Tradition: readers respond to book

Published May 1, 1998

 

The Challenge of Tradition Discerning the Future of Anglicanism John Simons, editor

Anglican Book Centre

$18.95 (paper)

ISBN 1-55126-163-4

Anglican Essentials Reclaiming the Faith within the Anglican Church of Canada George Egerton, editor

Anglican Book Centre

$14.95 (paper)

ISBN 1-55126-095-6


Editor’s Note: In January, the Anglican Journal published a lengthy critique of the book The Challenge of Tradition: Discerning the Future of Anglicanism. That book was a response to an earlier book, Anglican Essentials: Reclaiming Faith within the Anglican Church of Canada. Readers were invited to add their own comments: these are the four received (edited because of space limitations).

They are offered as a contribution to what the Primate has called “Anglican people of many points of view … speaking with one another in a more focused way about matters of faith and doctrine, about their own journeying to God.”

`Disappointed’ Naively, I hoped the authors of The Challenge of Tradition would offer a solid and serious critique of the Essentials movement (and substantive criticisms are possible), but I was disappointed. I want to speak from within the Anglican tradition of challenge in this critique.Most of the authors tend to caricature the Essentials movement or simplistically react to the Montreal Declaration. I expected more from people steeped in responsible thought and critical pedagogy.

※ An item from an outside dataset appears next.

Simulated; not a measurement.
{"formula": "Nd2ScSi2", "space_group": "P4/mbm", "property": "magnetic ground state among collinear orders", "method": {"name": "r²SCAN", "program": "our DFT code", "known_error": "On metals with no moment on V to Ni or in an f shell in our tests, it told rightly whether a magnet has a net moment or is an antiferromagnet in 4 of 7, gave moments to 7 of 18 that have no magnetic order, and made weak magnets' moments several times too large. Its competing phases and elements may have used one too. Put on one zero, their energies agreed within 0.13 meV per atom in nine of ten, but about one magnetic run in fifty ended in another state."}, "notes": ["The moments are spins alone, and a site's is that within a sphere whose radius is about 0.4 of its atom's shortest bond.", "The polarisation is averaged over about 0.1 eV.", "Nd is calculated as trivalent, with its 4f electrons held in the core, so their moment and levels are left out. Its PAW file is pslibrary's, regenerated with an added f projector that was set by agreement with VASP."], "caution": "Some of these results are doubtful; see the notes after them.", "structure": {"cell": {"a": 7.391, "c": 4.428}, "sites": [["Nd", "4g", 0.1773, 0.6773, 0], ["Sc", "2b", 0, 0, 0.5], ["Si", "4h", 0.3822, 0.8822, 0.5]], "relaxed_in": "r²SCAN", "starting_structure": "a calculated one from the Materials Project"}, "values": {"magnetic_order_without_4f_moments": "ferromagnetic", "kind_of_order_is_decided_in_this_method": true, "net_moment_without_4f_moments_μB_per_formula_unit": 0.45, "magnetisation_without_4f_moments_T": 0.044, "site_moments_without_4f_moments_μB": {"Nd": 0.04, "Sc": 0.15}, "spin_polarisation_at_fermi_level_percent_without_4f_moments": 13, "list_of_orders": [{"order": "parallel spins", "energy_meV_per_magnetic_atom": 0}, {"order": "no moments", "energy_meV_per_magnetic_atom": 3.1}]}, "ground_state": {"method": "r²SCAN", "program": "our DFT code", "energy_above_hull_meV_per_atom": 0}, "notes_on_the_results": {"notes": ["By their coarse meshes of k-points, the list's energies can be several meV off.", "DFT often gives a metal weak moments, outside its 4f shells, that the real one lacks, so this one's may not be real.", "This is the lowest state found from nine collinear starts. The list's distances and energies, per Sc, are from rougher runs with fewer k-points, on the structure relaxed from parallel spins. With the two compared states relaxed and with the full k-points, the best other state lies 4.6 meV per Sc higher."]}}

`Cool, refreshing’ The bad thing about the Montreal Declaration of Anglican Essentials is that it seems to be yet one more statement of a tired old conservatism threatening to call forth yet one more statement from a tired old liberalism. The good thing about The Challenge of Tradition is that its contributors abandon “the fruitless categories of an inappropriate alternative” (Paul Jennings’s phrase) and “discerning the future of Anglicanism” points the way forward to a new synthesis.

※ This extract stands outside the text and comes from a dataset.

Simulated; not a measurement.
{"formula": "BaAgScTe2Se", "space_group": "Cmcm", "property": "lattice thermal conductivity", "of": {"temperature_K": 300}, "method": {"name": "harmonic phonons by finite displacements in r²SCAN+rVV10", "program": "Our DFT code for the forces and phonopy 4.13 for the interpolation, with our own scripts for the force constants and sums", "known_error": "In our tests of r²SCAN, 11 of 136 crystals with a measured structure had an imaginary mode, and in 7 crystals whose lowest mode was at 20i to 73i cm⁻¹, VASP's lay within 9 cm⁻¹ of it."}, "notes": ["The values leave out spin–orbit coupling.", "The remaining notes are on the crystal's structure and ground state.", "r²SCAN+rVV10 puts Cu's and Ag's filled d levels too high, so such a compound's gap is typically 0.6 to 1.1 eV too narrow, and can close.", "With spin–orbit coupling a gap in r²SCAN+rVV10 is usually too narrow, so it needn't be nearer the real one than the gap without."], "caution": "Some of these results are doubtful; see the notes after them.", "values": {"conductivity_W_per_m_K": null}, "structure": {"cell": {"a": 4.347, "b": 14.564, "c": 10.768}, "sites": [["Ag", "4c", 0, 0.472, 0.25], ["Ba", "4c", 0, 0.7425, 0.25], ["Sc", "4a", 0, 0, 0], ["Te", "8f", 0, 0.3635, 0.0432], ["Se", "4c", 0, 0.0722, 0.25]], "relaxed_in": "r²SCAN+rVV10", "starting_structure": "a calculated one from the Open Quantum Materials Database"}, "ground_state": {"method": "r²SCAN+rVV10", "program": "our DFT code", "energy_above_hull_meV_per_atom": 46, "magnetic_order": "none"}, "notes_on_the_results": {"notes": ["No conductivity was calculated, since the Boltzmann equation needs every phonon to be real.", "There are imaginary modes at 1 of the 6 wavevectors that were calculated. The lowest calculated mode is 14i cm⁻¹ at Γ. It has 69% of its kinetic energy on Sc and 20% on Te. Sc moves furthest. So the crystal would probably distort at 0 K, unless zero-point motion prevents it. Heat can make such a structure stable, which harmonic phonons can't show."]}, "run_times": {"this_property": ["Our DFT code, r²SCAN+rVV10 single point, 56 runs: from 10 s (12 atoms, 192 k-points) to 89 s (24 atoms, 96 k-points) on 16 vCPUs, summing to 50 min.", "Our DFT code, r²SCAN DFPT permittivity and Born charges with their ground state (12 atoms, 80 k-points, 675-point k-mesh for the density and further k-points of its own for the field's response): 3.0 min on 16 vCPUs (AMD EPYC).", "phonopy, phonon spectrum and thermal properties from given force constants (12 atoms): 2 s on 4 vCPUs (AMD EPYC).", "phonopy, phonon density of states from given force constants (12 atoms): 1 s on 4 vCPUs (AMD EPYC).", "Together these used 14 vCPU-hours."]}}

Review `unfair’ Professor Ritchie is right to insist on the importance of the pluralism question in comments on Anglican Essentials, and on The Challenge of Tradition. He does not provide his own vision, but I assume that it is much closer to concepts of the authors of the Montreal Declaration than to those of the critics of that declaration.

`Positive and realistic’ Anglican Essentials and the “thrill” of Tradition; Discerning the Future of Anglicanism: A Positive View. These phrases combine much of the content of the books, Anglican Essentials and The Challenge of Tradition. Can we use them to discern an array of responses which the Anglican Church could make using the two manifestos?